Document Type : Research Paper
Chemical and Petroleum Engineering Department, Sharif University of Technology, Tehran, Iran
The liquid bridge is considered a good means to maintain capillary continuity between overlying matrix blocks if its stability in fractures is preserved. Despite several studies focusing on the liquid bridge in different environments, little attention is paid to dig through a single liquid bridge between thin sections of minerals found in fractured reservoirs. In this study, a set of experiments was conducted to investigate liquid bridge stability and surface profile for different values of liquid volume and surface wettability conditions. It is found that critical fracture aperture is linearly proportional to the contact angle and to the third root of liquid volume, which is depicted by a newly developed expression. An accurate method for computation of capillary pressure of liquid bridge (known as fracture capillary pressure) from the experimentally determined interface profiles, based on the numerical solution of the Young-Laplace equation, is proposed.
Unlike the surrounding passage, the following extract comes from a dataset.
Within r2SCAN+rVV10, rhombohedral ordered SrSe₀.₇₅S₀.₂₅ (R3̄m) is found to have a density of 4.35 g/cm³, an E_hull (compound itself excluded from the hull) of 4 meV per atom and a cohesive energy Ec of 4.78 eV/atom. cubic Ca₄Ru₆O₁₉ (I23) was studied in DFT (r2SCAN), where its density equals 4.85 g/cm³, its E_hull (compound itself excluded from the hull) equals 80 meV per atom and its cohesive energy Ec equals 5.15 eV/atom. monoclinic SrAlSiN₃ (Cc) was studied in DFT (r2SCAN), where its density equals 4.18 g/cm³, its E_hull (compound itself excluded from the hull) equals 5 meV per atom and its cohesive energy Ec equals 5.54 eV/atom. Experimentally, SrAlSiN3 (orthorhombic, Cmc21) has a density of 4.145 g/cm³ (calculated from X-ray cell). LaPdIn (P-62m) was studied in r2SCAN+rVV10, where its density equals 8.37 g/cm³, its E_hull (compound itself excluded from the hull) equals -48 meV per atom, its cohesive energy Ec equals 4.66 eV/atom and its density of states at the Fermi level equals 0.91 per eV per atom. orthorhombic Ti₃AuN (Cmcm) was studied in DFT (r2SCAN), where its density equals 8.35 g/cm³, its cohesive energy Ec equals 5.55 eV/atom and its density of states at the Fermi level equals 0.701 per eV per atom. Within r2SCAN+rVV10, monoclinic ZnTeO₄ (P2/c) is found to have a density of 6.45 g/cm³, an E_hull (compound itself excluded from the hull) of -24 meV per atom and a cohesive energy Ec of 3.92 eV/atom. tetragonal ordered Mg₀.₅Hg₀.₂₅Cd₀.₂₅Se (I4̄) was studied in r2SCAN+rVV10, where its density equals 5.15 g/cm³, its E_hull (compound itself excluded from the hull) equals 25 meV per atom and its cohesive energy Ec equals 3.02 eV/atom. Within hybrid DFT (HSE06), monoclinic KHoW is found to have a density of 7.38 g/cm³ and an E_hull (compound itself excluded from the hull) of -12 meV per atom. Within DFT (r2SCAN), orthorhombic CdSiAsP (I2₁2₁2₁) is found to have a density of 4.55 g/cm³, an E_hull (compound itself excluded from the hull) of 6 meV per atom and a cohesive energy Ec of 3.24 eV/atom. Within DFT (r2SCAN), tetragonal BaZnSbF (P4/nmm) is found to have a density of 5.89 g/cm³, an E_hull (compound itself excluded from the hull) of -21 meV per atom and a cohesive energy Ec of 3.74 eV/atom. triclinic Li₄Mn₃Fe₃Sb₂O₁₆ (P1) was studied in r2SCAN+U, where its density equals 4.86 g/cm³ and its E_hull (compound itself excluded from the hull) equals 7 meV per atom. orthorhombic SrGa₂Se₂S₂ (Cccm) was studied in r2SCAN+rVV10, where its density equals 4.25 g/cm³, its E_hull (compound itself excluded from the hull) equals 13 meV per atom and its cohesive energy Ec equals 4.07 eV/atom. Within r2SCAN+rVV10, β-dizirconium oxide phosphate is found to have a density of 3.75 g/cm³, an E_hull (compound itself excluded from the hull) of -29 meV per atom and a cohesive energy Ec of 6.56 eV/atom. tetragonal NaNd₅Se₈ (I4̄) was studied in r2SCAN+rVV10, where its density equals 6.46 g/cm³ and its E_hull (compound itself excluded from the hull) equals -2 meV per atom. NaLa5Mg4W4O24 (Cm) was studied in r2SCAN+rVV10, where its density equals 6.71 g/cm³, its E_hull (compound itself excluded from the hull) equals 8 meV per atom and its cohesive energy Ec equals 6.55 eV/atom. Within DFT (r2SCAN), Cu2MnAl Heusler alloy (Fm-3m) is found to have a density of 6.74 g/cm³, an E_hull (compound itself excluded from the hull) of -2 meV per atom, a cohesive energy Ec of 3.88 eV/atom and a density of states at the Fermi level of 0.30 per eV per atom. In the lab, it shows a density of 6.6 g/cm³ (β, ordered Heusler, calculated from X-ray structure). Within DFT (r2SCAN), trigonal Ba₃CdNb₂O₉ (barium cadmium niobate) (P3̄c1) is found to have a density of 6.49 g/cm³, an E_hull (compound itself excluded from the hull) of -40 meV per atom and a cohesive energy Ec of 6.01 eV/atom. monoclinic PbMn₄O₈ (C2/m) was studied in r2SCAN+U, where its density equals 5.02 g/cm³ and its E_hull (compound itself excluded from the hull) equals 47 meV per atom. Within DFT (r2SCAN), triclinic Bi₂O₂(SO₃) (P1) is found to have a density of 7.58 g/cm³, an E_hull (compound itself excluded from the hull) of 102 meV per atom and a cohesive energy Ec of 4.02 eV/atom. Within HSE06+D3, hexagonal GST225 (P3̄m1) is found to have a density of 6.46 g/cm³ and an E_hull (compound itself excluded from the hull) of 20 meV per atom. As measured, it has a density of 6.441 g/cm³ (trigonal, X-ray density). Co4Ni3 (R3) was studied in r2SCAN+rVV10, where its density equals 9.30 g/cm³, its E_hull (compound itself excluded from the hull) equals 27 meV per atom, its cohesive energy Ec equals 4.95 eV/atom and its density of states at the Fermi level equals 0.74 per eV per atom. Within DFT (r2SCAN), orthorhombic Mn₂ScO₅ (Cmcm) is found to have a density of 4.28 g/cm³, an E_hull (compound itself excluded from the hull) of 56 meV per atom, a cohesive energy Ec of 5.64 eV/atom and a density of states at the Fermi level of 0.13 per eV per atom. Within DFT (r2SCAN), monoclinic AgPtO₂ (P2/m) is found to have a density of 10.31 g/cm³, an E_hull (compound itself excluded from the hull) of 40 meV per atom and a cohesive energy Ec of 3.98 eV/atom. Within DFT (r2SCAN), rhombohedral ordered Ba₁.₅Sr₀.₅MgTeO₆ (R3m) is found to have a density of 6.28 g/cm³, an E_hull (compound itself excluded from the hull) of 5 meV per atom and a cohesive energy Ec of 5.02 eV/atom. Within r2SCAN+U, rhombohedral ZnSnF₆ (zinc hexafluorostannate) (R3̄) is found to have a density of 4.66 g/cm³ and an E_hull (compound itself excluded from the hull) of -78 meV per atom. Within DFT (r2SCAN), zinc-blende beryllium polonide (F4̄3m) is found to have a density of 7.08 g/cm³ and an E_hull (compound itself excluded from the hull) of -109 meV per atom. In the lab, BePo (F-43m) shows a density of 7.3 g/cm³ (sphalerite). tetragonal CaPt₃Ge (P4mm) was studied in r2SCAN+rVV10, where its density equals 12.67 g/cm³, its E_hull (compound itself excluded from the hull) equals -4 meV per atom, its cohesive energy Ec equals 5.74 eV/atom and its density of states at the Fermi level equals 0.24 per eV per atom. Within r2SCAN+rVV10, RbInTe2 (I4/mcm) is found to have a density of 5.24 g/cm³, an E_hull (compound itself excluded from the hull) of -81 meV per atom and a cohesive energy Ec of 3.00 eV/atom. hexagonal indium manganite (P6₃cm) was studied in r2SCAN+U, where its density equals 6.25 g/cm³ and its E_hull (compound itself excluded from the hull) equals 0 meV per atom. Within DFT (r2SCAN), orthorhombic YFe₅B₂ (Immm) is found to have a density of 6.87 g/cm³, an E_hull (compound itself excluded from the hull) of 27 meV per atom, a cohesive energy Ec of 5.19 eV/atom and a density of states at the Fermi level of 0.37 per eV per atom. Within r2SCAN+rVV10, rhombohedral ordered MgSe₀.₇₅S₀.₂₅ (R3m) is found to have a density of 3.03 g/cm³, an E_hull (compound itself excluded from the hull) of 39 meV per atom and a cohesive energy Ec of 3.80 eV/atom. Within r2SCAN+rVV10, BaCuTeF (P4/nmm) is found to have a density of 6.40 g/cm³, an E_hull (compound itself excluded from the hull) of -13 meV per atom and a cohesive energy Ec of 4.60 eV/atom.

Following the Plateau sequence, both nodoid and unduloid shape bridges are observed with an increase in fracture aperture, corresponding to positive and negative fracture capillary pressure, respectively. It is interesting to note that instability of liquid bridges occurs at small negative values of capillary force where some attraction force exists between fracture faces. By applying a 1D mathematical model of liquid dripping, a modified expression for the prediction of critical fracture aperture is proposed, including fluid and flow-related parameters. The findings of this study help to better incorporate the role of liquid bridge and corresponding fracture capillary pressure in capillary continuity in fractured porous media.